Stability: Better conditioned than \(A^T A\)

Power Method (2-norm)¶

Problem: Estimate \(\sigma_{\max}(A)\)

Algorithm:

Start with random vector \(v\), \(\|v\|_2 = 1\)
For \(k = 1, 2, \ldots\):

\[\begin{split}w &= A^T A v \\ \lambda &= v^T w \\ v &= w / \|w\|_2\end{split}\]
Return \(\sigma_{\max} \approx \sqrt{\lambda}\)

For \(\sigma_{\min}\): Use inverse iteration or shift-invert

Convergence Analysis¶

Hager-Higham¶

Typical iterations: 2-5

Convergence: Depends on matrix structure, not proven in general

In practice: Usually converges quickly

Power Iteration¶

Convergence rate:

\[\text{error}_k \approx \left|\frac{\lambda_2}{\lambda_1}\right|^k \text{error}_0\]

where \(\lambda_1, \lambda_2\) are two largest eigenvalues.

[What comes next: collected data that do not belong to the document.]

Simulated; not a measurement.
{"material": "amorphous In₆₄Sn₂₄Ga₁₂ oxide", "nominal_atomic_percent": {"Ga": 4.58, "In": 24.43, "O": 61.83, "Sn": 9.16}, "how_its_cells_were_made": "The learned potential PET-MAD-S 1.6 cooled 6 melts of about 101 atoms (starting temperature 3200 to 3900 K) at 71 to 230 K/ps, with its pressure corrected to DFT's, to 45% of their starting temperature, and then to 300 K in a few ps. VASP, in r²SCAN+rVV10 without spin, then relaxed each glass's atoms and volume at 0 K. Springs kept the hot anions from pairing. So fast a quench leaves more disorder than a real glass has, and the composition may really crystallise or unmix.", "cell": "Number 6 of 6. One cell's values scatter about the glass's.", "atoms_in_the_cell": {"Ga": 5, "In": 25, "O": 63, "Sn": 9}, "structure": {"method": "A learned potential's quench, last relaxed in r²SCAN+rVV10 by our DFT code.", "cubic_cell_side_angstrom": 10.965, "positions_angstrom": {"Ga": [[6.32, 7.8, 1.47], [2.64, 10.18, 9.65], [6.69, 0.25, 4.37], [4.94, 7.95, 6.44], [1.16, 0.4, 7.59]], "In": [[5.11, 4.68, 0.22], [9.98, 3.08, 1.2], [1.78, 6.83, 9.46], [6.26, 5.55, 3.72], [7.77, 2.38, 9.68], [1.52, 5.39, 1.79], [4.81, 0.1, 1.19], [0.75, 8.94, 4.99], [3.75, 4.69, 7.94], [7.95, 9.33, 10.6], [9.61, 10.85, 2.91], [4.64, 9.04, 3.78], [1.39, 3.25, 5.38], [8.61, 6.07, 10.0], [9.6, 7.7, 2.15], [1.61, 0.56, 3.32], [4.71, 1.75, 8.96], [6.82, 10.34, 7.65], [10.12, 9.09, 8.15], [10.66, 3.4, 8.8], [3.93, 3.01, 3.07], [9.66, 1.28, 6.2], [6.34, 2.88, 5.95], [0.08, 5.98, 6.87], [3.79, 0.38, 5.88]], "O": [[2.78, 1.93, 4.61], [0.64, 2.09, 7.06], [6.42, 9.62, 1.08], [5.73, 4.45, 7.14], [0.77, 10.29, 9.06], [7.49, 0.97, 5.95], [5.57, 7.36, 3.02], [6.74, 6.23, 9.0], [9.03, 2.33, 7.96], [1.86, 4.38, 3.62], [10.67, 1.09, 4.35], [2.93, 0.06, 7.87], [0.61, 1.79, 10.06], [2.4, 10.2, 4.86], [6.28, 8.98, 9.23], [10.53, 5.92, 2.64], [0.93, 5.04, 8.6], [0.82, 3.86, 0.64], [9.32, 7.96, 9.65], [10.54, 4.24, 5.58], [9.18, 10.76, 9.63], [5.92, 3.37, 9.81], [5.16, 9.76, 6.52], [9.23, 4.07, 10.39], [3.24, 8.46, 9.9], [6.55, 0.79, 9.07], [4.79, 1.87, 6.87], [1.6, 10.11, 0.36], [3.75, 9.46, 1.95], [7.61, 4.58, 5.28], [8.24, 1.96, 0.7], [2.71, 1.54, 1.86], [0.74, 7.72, 7.87], [8.0, 7.28, 0.82], [6.56, 7.12, 6.01], [1.07, 7.12, 0.47], [10.8, 1.1, 1.62], [2.49, 4.85, 6.3], [4.21, 6.95, 7.71], [9.66, 8.97, 4.04], [1.03, 6.91, 5.14], [9.13, 5.28, 8.03], [3.69, 0.6, 10.42], [4.9, 0.15, 3.97], [3.76, 7.7, 5.09], [9.59, 9.6, 1.16], [0.87, 9.5, 2.87], [10.89, 10.37, 6.54], [5.37, 2.01, 1.49], [5.29, 6.8, 0.37], [8.4, 9.25, 6.88], [2.59, 6.96, 2.69], [3.38, 4.05, 1.19], [4.4, 4.85, 4.18], [7.8, 0.84, 3.07], [8.12, 6.69, 3.57], [6.47, 4.52, 1.86], [6.85, 9.38, 4.29], [5.95, 2.64, 3.97], [9.29, 6.67, 5.84], [8.92, 3.58, 2.95], [3.63, 5.71, 9.77], [3.07, 3.03, 9.25]], "Sn": [[2.77, 6.01, 4.56], [7.38, 5.63, 7.14], [2.05, 8.55, 1.53], [2.31, 2.55, 0.11], [7.13, 2.62, 2.28], [9.39, 5.15, 4.21], [5.02, 7.42, 9.48], [8.15, 8.17, 5.15], [10.79, 0.0, 10.84]]}}, "density": {"method": "The volume that VASP's r²SCAN+rVV10 gave after the learned potential's quench.", "known_error": "It was 4% from the measured density (root mean square) in 45 oxide glasses and dense films.", "g_per_cm3": 6.67}, "thermal_conductivity": {"method": "Calculated by the harmonic theory of Allen and Feldman, in r²SCAN+rVV10 without spin, by our plane-wave PAW DFT code. That relaxed the cell's atoms again at its volume, to 0.003 eV/Å, and found its force constants by perturbation theory, at 500 eV and Γ. They were interpolated to 4×4×4 wavevectors, with the long-ranged forces of the Born charges. A mode's diffusivity sums its couplings to the others by the heat flux, and we gave that sum's delta function a Gaussian's standard deviation of 0.98 meV, which is four spacings of the lower half of the modes. The modes have Bose–Einstein statistics, and the structure is frozen at every temperature. Anharmonicity, the long free paths of sound waves, any electrons' heat and a film's interfaces are left out.", "known_error": "It usually reads low, and it failed its check on films. For about 55 bulk oxide glasses at room temperature, it gave a median 0.8 of the measured value, and 0.65 to 1.1 for eight in ten. About a quarter of those were measured as diffusivities, which we multiplied by our own heat capacities. For 19 oxide and nitride films the median was 0.8 too, but that range was 0.5 to 1.6, and it predicted the changes between one laboratory's films no better than assuming none. In–Zn and In–Ga–Zn oxides read 0.45 to 0.75, and no oxide of Hf or Zr could be checked. Other temperatures are nearly unchecked, and the cold values can be much lower still, as Si₃N₄'s was at 100 K.", "cautions": ["Some of these results are doubtful; see the notes after them."], "at_300_k_w_per_m_k": 0.813, "along_x_y_and_z_at_300_k_w_per_m_k": [0.796, 0.839, 0.805], "by_temperature_w_per_m_k": {"100 K": 0.465, "150 K": 0.604, "200 K": 0.701, "250 K": 0.767, "300 K": 0.813, "400 K": 0.869, "500 K": 0.9, "600 K": 0.918}, "notes_on_the_results": {"cautions": ["In this cell, some interpolated modes away from Γ are imaginary, and are left out."]}}, "dielectric_response": {"method": "Perturbation theory in r²SCAN+rVV10 by our DFT code, on a shifted 2×2×2 mesh, with the ions' part from the harmonic modes at Γ. One soft mode can dominate that part in a cell.", "known_error": "These weren't themselves checked against measurements. In 356 oxide cells both constants were a median 2% above those of a method in VASP, whose static constant erred by about 25% against measured oxides. That one was 1.6 to 1.8 times too high for five of nine films with much La or Zr, and only 0.4 to 0.6 of the four highest measured constants, those of Nb₂O₅, SrTa₂O₆, LaLuO₃ and a bismuth borate.", "electronic_dielectric_constant": 4.43, "static_dielectric_constant": 18.9, "mean_born_charges_e": {"Ga": 2.9, "In": 3.31, "O": -2.12, "Sn": 4.05}}, "notes_on_the_results": {"remarks": ["1 of the 6 melts showed Bragg peaks at first, and ended amorphous only when cooled again, faster."]}, "run_times": ["r²SCAN+rVV10 relaxation, perturbation theory with a field and Allen–Feldman sums in our DFT code (102 atoms): 648 s on 16 vCPUs (AMD EPYC)."]}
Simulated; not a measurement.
{"formula": "Gd3ReO7", "space_group": "Cmcm", "property": "altermagnetism and spin splitting", "method": {"name": "r²SCAN", "program": "dft", "known_error": "Its classing of a given order agreed with a second analysis for all 137 antiferromagnets in our tests, and r²SCAN overstated the largest splitting by 40% in the one metal that we set against photoemission (Yang et al., arXiv:2405.12575)."}, "notes": ["These values belong to the calculated collinear order, which may well not be the real one, and another order would have others.", "The remaining notes are on the crystal's structure and ground state.", "The magnetic orders were compared without spin–orbit coupling, which is strong on Re, and can change which is lowest.", "r²SCAN can choose the wrong magnetic order, or give one to a crystal that really has none."], "caution": "The crystal's structure or ground state is in some doubt; see the notes after the results.", "structure": {"cell": {"a": 10.603, "b": 7.307, "c": 7.51}, "sites": [["Gd", "4a", 0, 0, 0], ["Gd", "8g", 0.2237, 0.2976, 0.25], ["Re", "4b", 0, 0.5, 0], ["O", "4c", 0, 0.4163, 0.25], ["O", "8g", 0.1318, 0.0223, 0.25], ["O", "16h", 0.1276, 0.3118, 0.5376]], "relaxed_in": "r²SCAN", "starting_structure": "a measured one from the Crystallography Open Database"}, "values": {"is_altermagnet": true, "largest_spin_moment_within_a_sphere_μB": 6.87, "wave_type": "d", "mean_splitting_in_the_top_1_eV_of_filled_states_eV": 0.01, "mean_splitting_in_the_bottom_1_eV_of_empty_states_eV": 0.003, "largest_splitting_in_those_filled_states_eV": 0.045, "is_clearly_below_other_sorts_of_order": false, "best_other_order_less_best_altermagnet_meV_per_magnetic_atom": 0.2}, "ground_state": {"method": "r²SCAN", "program": "dft", "energy_above_hull_meV_per_atom": 30, "magnetic_order": "antiferromagnetic", "kind_of_order_is_decided_in_this_method": false}, "notes_on_the_results": {"notes": ["In the calculated order, Re spins are opposed in all of the Re–Re pairs at 3.75 Å. In the calculated order, Gd spins are opposed in all of the Gd2–Gd2 pairs at 3.70 Å and in half of the Gd1–Gd2 pairs at 3.73 Å. An element's sites are numbered as they come in the structure. The real crystal's pattern can be another.", "It is an altermagnet, of d-wave type. No translation or inversion takes one spin's atoms to the other's, but a twofold rotation does. So the two spins' bands are split, with a sign that changes across two surfaces through Γ. Of the orders that were searched, the best that isn't an altermagnet lies within 1 meV per Gd or Re atom of it, which is too close to rank. An order that alternates from cell to cell is no altermagnet. For each of the 5 distinct ways to double the cell, the one that is most like this order was also run, with no atom moved from this order's own relaxed structure. The lowest of those, which alternates across the (100) planes, lies within 1 meV per Gd or Re atom of it, which is too close to rank. The energy that is given for the best other order counts the lowest of the doubled cells too.", "The splittings leave out spin–orbit coupling, and are between each band and the same band of the other spin at its k-point. A mean splitting is over a mesh of 251 k-points that is skewed to keep off the planes where symmetry allows no splitting. The largest splitting found in the top 1 eV of the filled states is 0.045 eV, between −0.20 and −0.16 eV from the valence top, at a point near k = (0, 0.5, 0.25). Bands are paired in order of energy, which understates a splitting where they cross. Here k is in the reciprocal axes of the conventional cell. Spin–orbit coupling can quench or turn the moments of Re, so the real order is unsure.", "The remaining notes are on the crystal's structure and ground state.", "The magnetic order is undecided, since the lowest states are too close to rank with confidence.", "The gap depends on the order: in r²SCAN and on the same k-points, another state, with a net moment of 7.0 μB per formula unit, has a gap that is 0.06 eV narrower.", "Without a U, the gap in r²SCAN of a compound with moments on an open d shell can be several times too narrow."]}, "run_times": {"this_property": ["r²SCAN single point with band energies (22 atoms, 300 k-points, bands at 125 k-points, spin-polarised): 2.1 min on 16 vCPUs (AMD EPYC).", "r²SCAN single point, 6 runs (spin-polarised): from 31 s (22 atoms, 64 k-points) to 53 s (44 atoms, 32 k-points) on 16 vCPUs (AMD EPYC), summing to 3.9 min.", "Together these used 97 vCPU-minutes."]}}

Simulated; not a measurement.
{"formula": "Ti2Co3Ge", "space_group": "P6_3/mmc", "property": "optical response and colour of a metal", "method": {"name": "r²SCAN", "program": "dft", "known_error": "In our tests on 21 metals, its reflectance near 633 nm missed the measured one by 4 percentage points in the median, but by 19 to 28 in copper, TiN and AuAl₂, and in an earlier test by 38 in VN."}, "notes": ["The spectrum is that of independent particles, without local fields or spin–orbit coupling. The free electrons' damping isn't calculated, but taken as 0.1 eV. The transitions between bands are smeared by 0.1 eV, and their lifetimes, which would smooth peaks and dips, are left out.", "A reflectance is a flat surface's at normal incidence, and the colour is that of its mirror reflection in daylight. They and ε are means over polarisations. The film is free-standing and has that mean ε, and the sunlight is AM1.5G. The sphere is far smaller than the wavelength, and a value for a range is a mean over photon energy.", "These are the figures of the magnetic order that is given, and can change much with that order. The plasma energy and colour can be far off if the moments are false.", "The lowest plasmon is taken as the first energy at which ε₁ rises through zero with an ε₂ under 2, or under 5 if that zero is sharp. The strongest peak of energy loss can lie far higher. Over 8 eV ε₁ often grazes zero, so the plasmon can be many eV wide, and another zero could have counted. Its energy hasn't been tested against measurement.", "The remaining notes are on the crystal's structure and ground state.", "r²SCAN puts the magnetic metals Cr, Fe and Co too low in energy beside many of their compounds, so one that has been made can seem unstable, most of all where that element is among its competing phases."], "caution": "The crystal's structure or ground state is in some doubt; see the notes after the results.", "values": {"unscreened_plasma_energy_of_free_electrons_eV": 2.92, "least_unscreened_plasma_energy_over_polarisations_eV": 2.55, "polarisation_of_plasmon_and_onset": "along c", "lowest_plasmon_eV": 20.32, "interband_onset_eV": null, "reflectance_percent": {"450 nm": 60, "550 nm": 58, "633 nm": 57, "650 nm": 57}, "permittivity_at_633_nm": {"ε1": 1.4, "ε2": 26}, "interband_ε2": {"0.5 eV": 80, "0.75 eV": 61, "1 eV": 53, "1.25 eV": 41, "1.5 eV": 31, "2 eV": 26, "3 eV": 18, "5 eV": 8.3}, "colour_CIELAB": {"L*": 81, "a*": 0, "b*": -2, "C*": 2}, "sunlight_absorbed_by_an_opaque_piece_percent": 38, "daylight_through_a_10_nm_film_percent": 16, "width_of_hyperbolic_range_eV": 0.0, "absorption_of_a_small_sphere_in_water_um2_per_um3": {"400 to 700 nm": 11, "700 to 1350 nm": 4.0}, "mean_interband_ε2_from_800_to_2500_nm": 51}, "structure": {"cell": {"a": 4.819, "c": 7.459}, "sites": [["Ti", "4f", "1/3", "2/3", 0.062], ["Co", "6h", 0.827, 0.654, 0.25], ["Ge", "2a", 0, 0, 0]], "relaxed_in": "r²SCAN", "starting_structure": "a calculated one from the Alexandria database"}, "ground_state": {"method": "r²SCAN", "program": "dft", "energy_above_hull_meV_per_atom": 123, "magnetic_order": "ferrimagnetic", "kind_of_order_is_decided_in_this_method": false}, "notes_on_the_results": {"notes": ["The free electrons' plasma energy is 2.92 eV (2.6 across c and 3.5 along c). The plasmon is given for light polarised along c, where the crystal conducts best. That polarisation's ε₁ first rises through zero at 1.82 eV, but with an ε₂ of 26 that is too damped to count as a plasmon. The lowest zero that is sharp, or has little loss, is the plasmon at 20.32 eV.", "For light polarised along c, the ε₂ of the transitions between bands is already over 1 at 0.3 eV, the lowest energy that is looked at, so no onset is given. A clear window, in which it stays under 1 just above the plasmon, is looked for only where the plasmon lies under 5 eV.", "The absorption of a small sphere of it in water has no strong, clear peak between 0.5 and 5 eV, but rises to 62 μm² per μm³ by 5 eV. The sphere's plasmon needs ε₁ near −3.5 and a small ε₂.", "From 0.38 eV to 1.26 eV, ε₁ is negative for one polarisation and positive for another, and that is the widest of several such stretches. But to count as hyperbolic it has to be larger in size than ε₂ in both, and no such range is 0.05 eV wide. Within that stretch it comes nearest at 0.72 eV, where ε is 16 + 59i across c and −20 + 73i along c.", "The remaining notes are on the crystal's structure and ground state.", "The magnetic order is undecided, since the lowest states are too close to rank with confidence. DFT often gives a metal weak moments that the real one lacks, so this one's may not be real."]}, "run_times": {"this_property": ["r²SCAN single point with independent-particle optics (12 atoms, 700 k-points, 190 bands, k·p interpolation between the k-points, spin-polarised): 84 s on 16 vCPUs (AMD EPYC)."]}}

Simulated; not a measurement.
{"formula": "TaIr2Cu", "space_group": "I4/mmm", "property": "relaxed structure and formation energy", "method": {"name": "r²SCAN", "program": "dft", "known_error": "On alloys and other crystals with few anions or none in our tests, it missed measured formation enthalpies by 0.05 eV per atom and volumes by 1.5% on average. Its competing phases and elements may have used any of our builds. Put on one zero, their energies agreed within 0.13 meV per atom in nine of ten, but about one magnetic run in fifty ended in another state."}, "notes": ["A learned potential took the relaxation's first steps, and DFT finished it. No distortion of lower symmetry was looked for, except any that an order of spins or orbitals brings, so the crystal may be unstable against one.", "The values with spin–orbit coupling rest on a further run, with no atom moved. All the others leave it out.", "The hull is built from a list of measured and predicted phases of these elements, in the same method. Most of those were relaxed by a learned potential and then loosely by DFT, which in a few left the potential's cell as it was.", "In our tests the cohesive energies of 22 transition metals missed by 0.4 eV per atom on average, and a compound carries its elements' errors in proportion.", "The states at the Fermi level are averaged over about 0.1 eV.", "The formation energy is relative to bcc Ta, fcc Ir and fcc Cu."], "values": {"formation_energy_eV_per_atom": -0.499, "energy_above_hull_meV_per_atom": 44, "cohesive_energy_eV_per_atom": 7.02, "band_gap_eV": 0.0, "states_at_fermi_level_per_eV_per_atom": 0.47, "unenhanced_sommerfeld_coefficient_mJ_per_K2_per_mol_of_atoms": 1.12, "density_g_per_cm3": 18.07, "volume_Å3_per_atom": 14.45, "magnetic_order": "none", "formation_energy_with_spin_orbit_eV_per_atom": -0.5, "band_gap_with_spin_orbit_eV": 0.0, "states_at_fermi_level_with_spin_orbit_per_eV_per_atom": 0.51, "dimensions_of_bonding": 3, "is_polar": false, "nearest_neighbours_Å": {"Ir–Cu": 2.69, "Ta–Ir": 2.69}, "neighbours": {"Ta": "8 Ir at 2.69 Å and 4 Cu at 2.83 Å [cuboctahedron]", "Ir": "4 Ta at 2.69 Å, 4 Cu at 2.69 Å and 4 Ir at 2.83 Å [cuboctahedron]", "Cu": "8 Ir at 2.69 Å and 4 Ta at 2.83 Å [cuboctahedron]"}, "lowest_mixture_of_other_formulas": [{"formula": "TaIr2", "space_group": "I4_1/amd", "share_of_atoms": 0.75, "formation_energy_eV_per_atom": -0.723, "structure_is_from": "our own calculations"}, {"formula": "Cu", "share_of_atoms": 0.25}], "energy_above_that_mixture_meV_per_atom": 44}, "structure": {"cell": {"a": 4.009, "c": 7.19}, "sites": [["Ta", "2a", 0, 0, 0], ["Ir", "4d", 0, 0.5, 0.25], ["Cu", "2b", 0, 0, 0.5]], "relaxed_in": "r²SCAN", "before_relaxation": {"source": "a calculated one from the Alexandria database", "space_group": "I4/mmm", "cell": {"a": 4.015, "c": 7.34}, "sites": [["Ta", "2a", 0, 0, 0], ["Ir", "4d", 0, 0.5, 0.25], ["Cu", "2b", 0, 0, 0.5]]}}, "notes_on_the_results": {"notes": ["Another structure of this formula, one built by analogy with a form of TaRh₂Cu, in space group Fm-3m, lies 39 meV per atom above the crystal.", "No lower state came from starting with parallel spins."]}, "run_times": {"relaxation_and_ground_state": ["The learned potential PET-MAD, first guess at the structure, which DFT may not use (4 atoms): 9 s on 4 vCPUs (Intel Xeon).", "r²SCAN single point, 4 runs (4 atoms): from 6 s (576 k-points, light settings) to 8 s (576 k-points, spin-polarised, light settings) on 4 vCPUs (AMD EPYC), summing to 28 s.", "r²SCAN relaxation (4 atoms, 9×9×9 k-mesh, 5 steps): 14 s on 4 vCPUs (AMD EPYC).", "r²SCAN relaxation (4 atoms, 3,888 k-points, 5 steps): 14 s on 16 vCPUs (AMD EPYC).", "r²SCAN single point with band energies (4 atoms, 800 k-points, bands at 301 k-points): 10 s on 4 vCPUs (AMD EPYC).", "r²SCAN single point with density of states (4 atoms, 14×14×14 k-mesh): 11 s on 4 vCPUs (AMD EPYC).", "r²SCAN+SOC single point with density of states (4 atoms, 14×14×14 k-mesh): 17 s on 16 vCPUs (AMD EPYC).", "Together these used 13 vCPU-minutes."]}}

Fast if: \(\lambda_1 \gg \lambda_2\) (well-separated)

Lanczos¶

Accuracy: Extremal eigenvalues converge first

Iterations needed: Typically \(k = 10-50\) for good estimates

Numerical Stability¶

Loss of Orthogonality¶

Problem: In Lanczos, \(v_j\) vectors lose orthogonality due to rounding

Solution:

Reorthogonalization
Use more iterations
Check residuals

Ill-Conditioned Systems¶

Challenge: Solving \(Ax = b\) when \(\kappa(A)\) is large

Solutions:

Use iterative refinement
Increase solver tolerance
Use preconditioners
Accept approximate results

References¶

Hager, W. W. (1984). “Condition estimates.” SIAM J. Sci. Stat. Comput., 5(2), 311-316.
Higham, N. J., & Tisseur, F. (2000). “A block algorithm for matrix 1-norm estimation.” SIAM J. Matrix Anal. Appl., 21(4), 1185-1201.
Golub, G. H., & Van Loan, C. F. (2013). Matrix Computations (4th ed.). Johns Hopkins University Press.
Golub, G. H., & Kahan, W. (1965). “Calculating the singular values and pseudo-inverse of a matrix.” SIAM J. Numer. Anal., 2(2), 205-224.
Saad, Y. (2011). Numerical Methods for Large Eigenvalue Problems (2nd ed.). SIAM.
Oettli, W., & Prager, W. (1964). “Compatibility of approximate solution of linear equations.” Numer. Math., 6(1), 405-409.